## Selected extract:
[Start of Attachment]

4Anticipate the needs of clients concerning methods of payment
Given the changes to the way people are banking, it is essential to consider whether your clients will wish to pay for retainers, other moneys to be held on behalf of clients or even payments on account by methods other than cheque.
It is possible to accept trust moneys on behalf of clients by any of the following methods:
- cash (cash of $7500 or more is prohibited unless exempted by s. 6 of By-Law 9)
- bank draft or money order
- wire or other electronic (web-based) transfer
- credit card
- debit card
By providing your clients with more convenient payment options, you increase the likelihood of getting full payment for services in advance and reduce the likelihood of receiving cheques with insufficient funds. If your clients are in remote locations, they may appreciate the option to pay by credit card or by electronic transfer.
See Step 5 for additional requirements and recommendations regarding various payment methods.
5Understand your responsibilities when handling trust funds
Part IV of By-Law 9 sets out the rules and responsibilities of members who receive and disburse trust funds on behalf of clients. Part V of By-Law 9 sets out the requirements for maintaining the specific financial records and source documents to record these transactions (records requirements are addressed in Step 7, below).

[End of Attachment]

According to the passage on handling client trust funds, which part of By-Law 9 sets out the requirements for maintaining specific financial records and source documents?

## Dataset excerpts:
[Start of Attachment]

Simulation summary

With PET-OMAD-S (machine-learned potential), we obtain for orthorhombic AlGa$_3$Pd$_2$Pt$_2$Zr$_4$ (Imm2, No. 44) a transverse wave speed c$_T$ in a polycrystalline solid of 2.120 km/s and a Debye temperature (elastic) of 277.1 K. With DFT (PBEsol), we obtain for monoclinic CaMg$_5$Se$_6$ (C2/m, No. 12) a transverse wave speed c$_T$ in a polycrystalline solid of 3.114 km/s and a Debye temperature (elastic) of 371.9 K. Calculations on rhombohedral Cu$_3$SSe$_3$V (R3m, No. 160) with MACE-MPA-0+D3(BJ) (machine-learned potential) yield a transverse wave speed c$_T$ in a polycrystalline solid of 2.255 km/s and a Debye temperature (elastic) of 273.5 K. Calculations on Cd4ZnSe4S (P1) with Stillinger-Weber (force field) yield a transverse wave speed c$_T$ in a polycrystalline solid of 2.438 km/s and a Debye temperature (elastic) of 272.3 K. With hybrid DFT (HSE06), we obtain for orthorhombic B$_4$W (Immm, No. 71) a transverse wave speed c$_T$ in a polycrystalline solid of 5.539 km/s and a Debye temperature (elastic) of 889.7 K. Calculations on Pd8Ag5Au (C2/m) with PET-OMAD-S (machine-learned potential) yield a transverse wave speed c$_T$ in a polycrystalline solid of 1.974 km/s and a Debye temperature (elastic) of 265.9 K. With DFT (r2SCAN), we obtain for monoclinic Ge$_2$LuSc (Pm, No. 6) a transverse wave speed c$_T$ in a polycrystalline solid of 2.862 km/s and a Debye temperature (elastic) of 347.5 K. Calculations on Ta2Pt2AlIn (P-4m2) with DFT (r2SCAN) yield a transverse wave speed c$_T$ in a polycrystalline solid of 2.510 km/s and a Debye temperature (elastic) of 312.0 K. Calculations on monoclinic AlBCu$_4$Ga$_2$S$_8$ (C2, No. 5) with PET-OMAD-S (machine-learned potential) yield a transverse wave speed c$_T$ in a polycrystalline solid of 3.044 km/s and a Debye temperature (elastic) of 394.2 K. Calculations on monoclinic BaCu$_2$O$_{14}$Si$_4$Sr$_3$ (Cm, No. 8) with DFT (r2SCAN) yield a transverse wave speed c$_T$ in a polycrystalline solid of 3.252 km/s and a Debye temperature (elastic) of 446.4 K. With PET-OMat-S (machine-learned potential), we obtain for monoclinic Nb$_2$S$_3$Se$_3$Ta$_2$ (Pm, No. 6) a transverse wave speed c$_T$ in a polycrystalline solid of 2.296 km/s and a Debye temperature (elastic) of 282.4 K. With DFT (r2SCAN), we obtain for hexagonal Mg$_2$MnNi$_3$ (P6$_3$/mmc, No. 194) a transverse wave speed c$_T$ in a polycrystalline solid of 3.275 km/s and a Debye temperature (elastic) of 456.1 K. Calculations on Hg8SeS3Te4 (C2) with MACE-MPA-0 (machine-learned potential) yield a transverse wave speed c$_T$ in a polycrystalline solid of 1.339 km/s and a Debye temperature (elastic) of 140.3 K. Calculations on orthorhombic BaLa$_3$Sr$_4$Zn$_2$ (Amm2, No. 38) with SevenNet-l3i5 (machine-learned potential) yield a transverse wave speed c$_T$ in a polycrystalline solid of 1.583 km/s and a Debye temperature (elastic) of 151.8 K. With PET-MAD-S 1.6 (machine-learned potential), we obtain for tetragonal La$_3$Pt$_8$Sc$_4$Y (I4/mmm, No. 139) a transverse wave speed c$_T$ in a polycrystalline solid of 1.564 km/s and a Debye temperature (elastic) of 192.3 K. Calculations on Sr6AlInO2 (Fm-3m) with SevenNet-l3i5 (machine-learned potential) yield a transverse wave speed c$_T$ in a polycrystalline solid of 2.288 km/s and a Debye temperature (elastic) of 248.0 K.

Computed values

formula  symmetry  system  theory  result
ordered Cd$_{0.5}$Zn$_{0.5}$S  P3m1  on the lattice of CdZnSe2  PBE  theoretical direct gap E$_{g}$,dir 0.941 eV
Ni$_{5}$Zn$_{4}$Si  P4/mmm  -  PBEsol  electronic DOS in a window of about ±0.2 eV centered on the Fermi energy 0.390 states/eV per atom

First-principles data

transition-state theory on HSE06-D3(BJ)//r²SCAN+rVV10 (no better than guessing on published processes) gives the initial uptake of tricarbonyl(trimethylenemethane)ruthenium after the inhibitor trimethoxy(propyl)silane (100 Pa; a full layer wherever it stays) on WO₃ (amorphous, OH: 4.1 nm⁻², W native oxide model) vs SiO₂ (amorphous, OH: 4.1 nm⁻²) (P_prec = 10 Pa) (remark: r2SCAN+rVV10 missed its lab check on sticking probabilities; first steps on ideal surfaces, not a film's selectivity; one patch of a glass that a learned potential made; the reference surface relaxed to a lower form; the slab has a lower form; this approach missed its lab check on selectivity; uptake on oxidised W is rough) a log10 of the uptake rate ratio, surface-oxidized W versus SiO₂, 150 °C of -6.4.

First-principles data

formula, space group, theory, net magnetic moment [μB/atom]
BiI2Cl, No. 71, r²SCAN+rVV10, 0.00
LiAsTe2, No. 9, DFT-r2SCAN, 0.00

Computed values

| Crystal | Symmetry | System | Functional | Remark | Result | lab value |
|---|---|---|---|---|---|---|
| hexagonal Ti2TaO3 (10-11) | P-62m | - | r²SCAN | - | vacuum work function 3.6 eV | - |
| orthorhombic CuZnSeCl | Pmmn | - | HSE06+D3 | - | calculated VBM–CBM gap 1.3 eV | - |
| monoclinic NaScHfSe4 (001) | P21/m | - | r²SCAN | - | γ_surf 0.2 J/m^2 | - |
| Zn23PdO24 | C2/m | - | r²SCAN | - | formation energy from the elements -1.5 eV/atom | - |
| orthorhombic Pd5Au4In (131) | Cmmm | - | r²SCAN | - | γ_surf 1.3 J/m^2 | - |
| monoclinic Ga2AlTe3 | C2/m | - | r²SCAN+rVV10 | - | calculated VBM–CBM gap 1.5 eV | - |
| rhombohedral LiNbSeS | R3m | - | r²SCAN+rVV10 | - | bulk modulus K 79 GPa | - |
| L21 ScAu2In | - | - | r²SCAN | - | magnetic moment per atom 0.0 μB/atom | - |
| BaTa10C9 | P4/mmm | - | r²SCAN | - | formation energy from the elements -0.5 eV/atom | - |
| cubic Cu3Ti2Ta2O12 (211) | Pn-3 | - | r²SCAN+U | may be polar | γ_surf 1.5 J/m^2 | - |
| cubic FeCuGa2 | Fm-3m | - | r²SCAN | - | average volume per atom 13 A^3/atom | - |
| tetragonal RhTiVO6 (110) | P42nm | - | r²SCAN+U | - | γ_surf 1.0 J/m^2 | - |
| tetragonal Ta2W6CoAl | P4/mmm | - | r²SCAN | - | calculated VBM–CBM gap 0.0 eV | - |
| La2RuPtAl2 | Pmc21 | - | r²SCAN | - | elastic shear modulus 21 GPa; Young modulus 58 GPa | - |
| orthorhombic Ti2TaO2N (010) | Amm2 | - | PBEsol | - | γ_surf 2.1 J/m^2 | - |
| Al4BiSb3 | Pmn21 | - | r²SCAN+rVV10 | - | bulk modulus K 55 GPa | - |
| tetragonal Ni15O16 | I4/mmm | - | r²SCAN+U | - | formation energy from the elements -1.2 eV/atom | - |
| orthorhombic V15RhB16 | Pmm2 | - | r²SCAN | - | bulk modulus K 287 GPa | - |
| hexagonal Ca2BiI | P-6m2 | - | r²SCAN+rVV10 | - | average volume per atom 35 A^3/atom | - |
| monoclinic Hg2CdTeSeS | Cc | - | r²SCAN | - | ρ_calc 6.97 g/cm³; formation energy with respect to competing phases 47 meV per atom; cohesion energy 2.00 eV/atom; electronic DOS g(EF) 0.00 per eV per atom | - |
| SrCu9Al4 | I4/mcm | (100) surface | r²SCAN | - | γ_surf 1.5 J/m^2 | - |
| cubic AuBe | P213 | - | r²SCAN | - | calculated VBM–CBM gap 0.0 eV | band gap 0 eV (a metal, no gap) |
| hexagonal Zr3Ta2BeGa3 (11-20) | P63/mcm | - | PBEsol | - | vacuum work function 4.2 eV | - |
| orthorhombic Ac2PtN3 (001) | Immm | - | r²SCAN+rVV10 | - | vacuum work function 4.4 eV | - |
| PbFCl-type lanthanum fluoride sulfide | - | - | r²SCAN | - | ρ_calc 5.50 g/cm³; formation energy with respect to competing phases -42 meV per atom; cohesion energy 6.05 eV/atom | density 5.581 g/cm³ (tetragonal PbFCl type, X-ray density) |
| rhombohedral Ni3Rh2Pt4Ag2 | R-3m | - | r²SCAN | the magnetic order is undecided | maximum local magnetic moment 1.10 μB; volume magnetization μ0M 0.09 T; modulus of the electron spin polarization P(EF) 4 %; FM stabilisation energy against the most favourable competing order -14 meV per magnetic atom | - |
| CaCuF4 | I4/mcm | - | r²SCAN | - | ρ_calc 3.99 g/cm³; formation energy with respect to competing phases -14 meV per atom; cohesion energy 4.64 eV/atom | - |
| triclinic Cu9O8(O2) | P-1 | - | r²SCAN+U+rVV10 | - | magnetic moment per atom 0.0 μB/atom | - |
| WAs2O7 | P1 | - | r²SCAN | - | ρ_calc 5.18 g/cm³; formation energy with respect to competing phases 85 meV per atom; cohesion energy 4.94 eV/atom | - |
| trigonal Al9O12(AsO4) | P3 | - | r²SCAN | - | magnetic moment per atom 0.0 μB/atom | - |
| trigonal SrMg2P2 | P-3m1 | - | the study of doping limits (r²SCAN, against HSE06's band edges) | - | p-type Fermi level limit above Ev -0.02 eV; n-type doping limit below the conduction band minimum -0.54 eV; larger of the doping-limit offsets EC − E_lim(n) and E_lim(p) − EV -0.02 eV | - |
| tetragonal Sr3PbSe4 (001) | I4/mmm | - | r²SCAN+rVV10 | - | γ_surf 0.5 J/m^2 | - |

[End of Attachment]

## Worked solution:
Part V